A majority of the Shares of the Fund must be present in person or by proxy to constitute a quorum to transact business at the Meeting. If a quorum is not present at the Meeting, or if a quorum is present but sufficient votes to approve one or more of the Proposals are not received, the persons named as proxies may propose one or more adjournments to permit further solicitation of proxies. Any such adjournment will require the affirmative vote of a majority of the Shares of the Fund represented at the Meeting in person or by proxy. The persons named as proxies will vote those proxies which they are required to vote "for" any such Proposal in favor of such adjournment, and will vote those proxies which they are required to vote "against" any such Proposal against such adjournment. A shareholder vote may be taken on one or more of the Proposals in this proxy statement prior to such adjournment if sufficient votes have been received.

Proposals 1 requires for approval a plurality of all votes cast by the Fund's shareholders at a meeting at which a quorum is present, and Proposal 2 requires for approval a majority of all votes cast by the Fund's shareholders at a meeting at which a quorum is present.

Annex A to this Proxy Statement sets forth information about those shareholders and "groups" of shareholders (as that term is used in Section 13 (d) of the Securities Exchange Act of 1934 ("Exchange Act")), who beneficially owned more than 5% of the outstanding Shares of the Fund as of the Record Date, and about the Share ownership of the Board of Directors and executive officers of the Fund.
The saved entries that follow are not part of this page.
DFT results

At the DFT (r2SCAN) level, the (010) facet of GaCo₃Mn₂ [Cmmm] shows a surface formation energy of 1.85 J/m2.
According to DFT (r2SCAN), the (112) facet of V₅SiC₂ [I4/mcm] has a surface formation energy of 3.01 J/m2.
At the DFT (r2SCAN) level, the (20-25) facet of Rh₃Sm₂Ge [R-3m] shows a surface formation energy of 1.47 J/m2.
At the DFT (r2SCAN) level, the (223) facet of ordered TiGe₀.₂₅Si₁.₇₅ [P-1] shows a surface formation energy of 1.57 J/m2.
According to DFT (r2SCAN), the (130) facet of ZnAgMg [Cmcm] has a surface formation energy of 0.84 J/m2.
According to DFT-PBEsol, the (010) facet of CoZrSc₂ [Pnma] (spin-paired calculation) has a surface formation energy of 1.47 J/m2.
At the DFT (r2SCAN) level, the (10-1) facet of Ga₄SiO₈ [C2/m] shows a surface formation energy of 1.15 J/m2.
According to DFT (r2SCAN), the (011) facet of Mn₃Mo₃B₄ [Amm2] has a surface formation energy of 2.83 J/m2.
At the r2SCAN+rVV10 level, the (131) facet of Y₄SiC₂ [Cmcm] shows a surface formation energy of 1.35 J/m2.
According to DFT (r2SCAN), the (107) surface of KBaAg2Po4 [I4mm] has a surface formation energy of 0.30 J/m2.
According to DFT (r2SCAN), the (111) surface of Ir2MnGa [Fm-3m] has a surface formation energy of 2.53 J/m2.
According to r2SCAN+rVV10, the (110) surface of Nb3W [Fm-3m] has a surface formation energy of 2.81 J/m2.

Proxy solicitation will be made primarily by mail, but proxy solicitations also may be made by telephone calls or personal meetings conducted by officers and employees of the Fund, Westech Investment Advisors, Inc. ("Westech Investment Advisors") and Siguler Guff Advisers, L.L.C. ("Siguler Guff Advisers"). The costs of the proxy solicitation and the preparation of this proxy statement will be borne by the Fund.

The Annual Report for the Fund for its fiscal year ended June 30, 2002 has previously been mailed to the Fund's shareholders.

Election of Directors (Proposal 1) - General Matters

All the nominees have consented to serve as directors of the Fund. If elected, each nominee will serve until the next annual meeting of shareholders or until his successor is elected and shall have qualified. Unless a shareholder gives contrary instructions on the proxy card, Shares voted by proxy will be voted in favor of the election of these nominees. If any of the nominees should withdraw or otherwise become unavailable for election, Shares represented by proxy will be voted in favor of such other nominee whom management recommends. The Fund is independent and is the only portfolio in the "Fund Complex".

These nominees, if elected, will constitute the entire Boards of Directors of the Fund. To be elected, each nominee must receive the favorable vote of a plurality of the Shares of the Fund represented at the Meeting in person or by proxy.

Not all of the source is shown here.